The current trend is moving away from simply placing a velocity vibration sensor on the frame of critical machines. In fact it is much more effective to have safety shutdown criteria on the basis of measured acceleration values directly at the crosshead slide and to measure the dynamic piston 
rod motion continuously. Specifically this 
kind of safety monitoring is possible, since modern and fast data acquisition systems are available.

Furthermore the method of automatic data interpretation plays an essential role. It is simply not enough to develop such an analysis to calculate an average value over a specific period and compare it with the appropriate alarm limits. With piston compressors it is important to recognize and analyse the individual events over one revolution. This however carries the responsibility to manage more system limit values. In doing so, the experience on which actual limit-values one adjusts with this modern monitoring system plays a very large and important role.

Usually these limit values are based on actual measured values. This is because each piston compressor has specific vibration responses and signatures according to its design and operating conditions. It is challenging to commission a machine with correct limit values without specific knowledge of the machinery vibration response or what we refer to as baseline data.

This paper describes that with only the default factory safety limits installed, a machine failure has been detected and an automatic shutdown successfully occurred. With this successful automatic shutdown, further damage was prevented.

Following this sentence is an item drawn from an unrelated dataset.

Surrogate-model predictions

Compound	System	Functional	Remark	+4/+3 ionization level above the VBM [eV]
monoclinic HfO2	interstitial Cr and the H_i defect on neighbouring sites	estimated HSE06	shallow levels aren't counted	1.88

Monitoring system equipment
A Prognost customer in Germany operates four 4-cylinder reciprocating compressors in natural gas service within a H2S environment. Since December 2006 all machines are equipped with a Prognost-NT Monitoring System. The system works with acceleration sensors on the crosshead slide (CHS) and on the cylinder. In addition proximity probes are mounted on the packing flange to measure displacement of the piston rod motion. Figure 1 show the arrangement, which is mounted on all cylinders.
The monitoring system itself is configured with the following software modules:
• Safety
• Early Failure
• Wear
• Process Data Analysis to give the operator a high grade on performance.

In January 17th 2010 the Prognost customer support specialist received a hotline call. This call was made by the customer to ask for verification of data based on a current automatic machine shutdown by the Prognost monitoring system. One of the 4-throw reciprocating machines was tripped on “CHS vibration RMS 36 Segment / cylinder 2”, but the operator could not see anything from the outside of the machine. Note: This call was based on the customer’s service agreement procedure.

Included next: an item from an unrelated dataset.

Estimated by a model fitted to DFT

According to ML-r²SCAN+rVV10, orthorhombic Rb2ZnCl4(010) on top of orthorhombic PbBr2(101) has a work of separation of 0.36 J/m².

The discussed machine has the following technical data:
Machine type:    4-throw, double acting
Service:    Natural gas transportation
Stages:     1
Piston stroke:     175 mm
Cylinder bore:     245 mm
Rotation speed:  380-740 rpm
Power:                1700 kW
Model year:         2005
Volume regulation:     Stepless speed & valve
Suction pressure:       30 bar
Discharge pressure:    80 bar
Suction temperature:  15°C
Discharge temp.:        150°C

Safety limit configuration
The proven strategy for vibration analysis is the so called segmented vibration analysis based on 36 segments. Each 10° crank angle (CA) represents one segment per revolution on which the RMS vibration value is calculated. For each segment there is an individual limit which can be set independently from each other to avoid false alarms given by higher values caused for example by, high discharge valve impacts or higher vibrations levels at the rod load reversal points. As well the system checks the peak-to-peak value of the piston rod position signal based on 8 segments per revolution (Table 2).

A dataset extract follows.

Machine-learning estimates, not calculations

According to ML-r2SCAN+rVV10, MgH₂(101) grown on CaCd₂P₂(101̄1) has a work of separation W_sep of 0.57 J m-2.
According to ML-r2SCAN+rVV10, LaRh(010) grown on Ir₃Si₄(100) has a work of separation W_sep of 2.84 J m-2.
According to ML-r2SCAN+rVV10, PdTe(101̄0) grown on TaSi₂(0001) has a work of separation W_sep of 2.21 J m-2.
At the ML-r2SCAN+rVV10 level, HfIr₃(110) grown on La₃TaO₇(001) (remark: this method failed a lab check: work of separation) shows a work of separation W_sep of 2.62 J m-2.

In addition the system counts the quantity of segments during a specific number of rotations and in which and how many segments a limit is violated.

Figure 2 shows the safety limit adjustment of the crosshead vibration sensor from crank 2 with the actual measured values. In this case the limit is equal over all segments with a value of 40 m/s² instead of set the limits independently from each other which are displayed in Figure 3. The advantage to doing the settings independently is because of the different vibration behaviour within one revolution. The piston rod position safety limit adjustment is similar.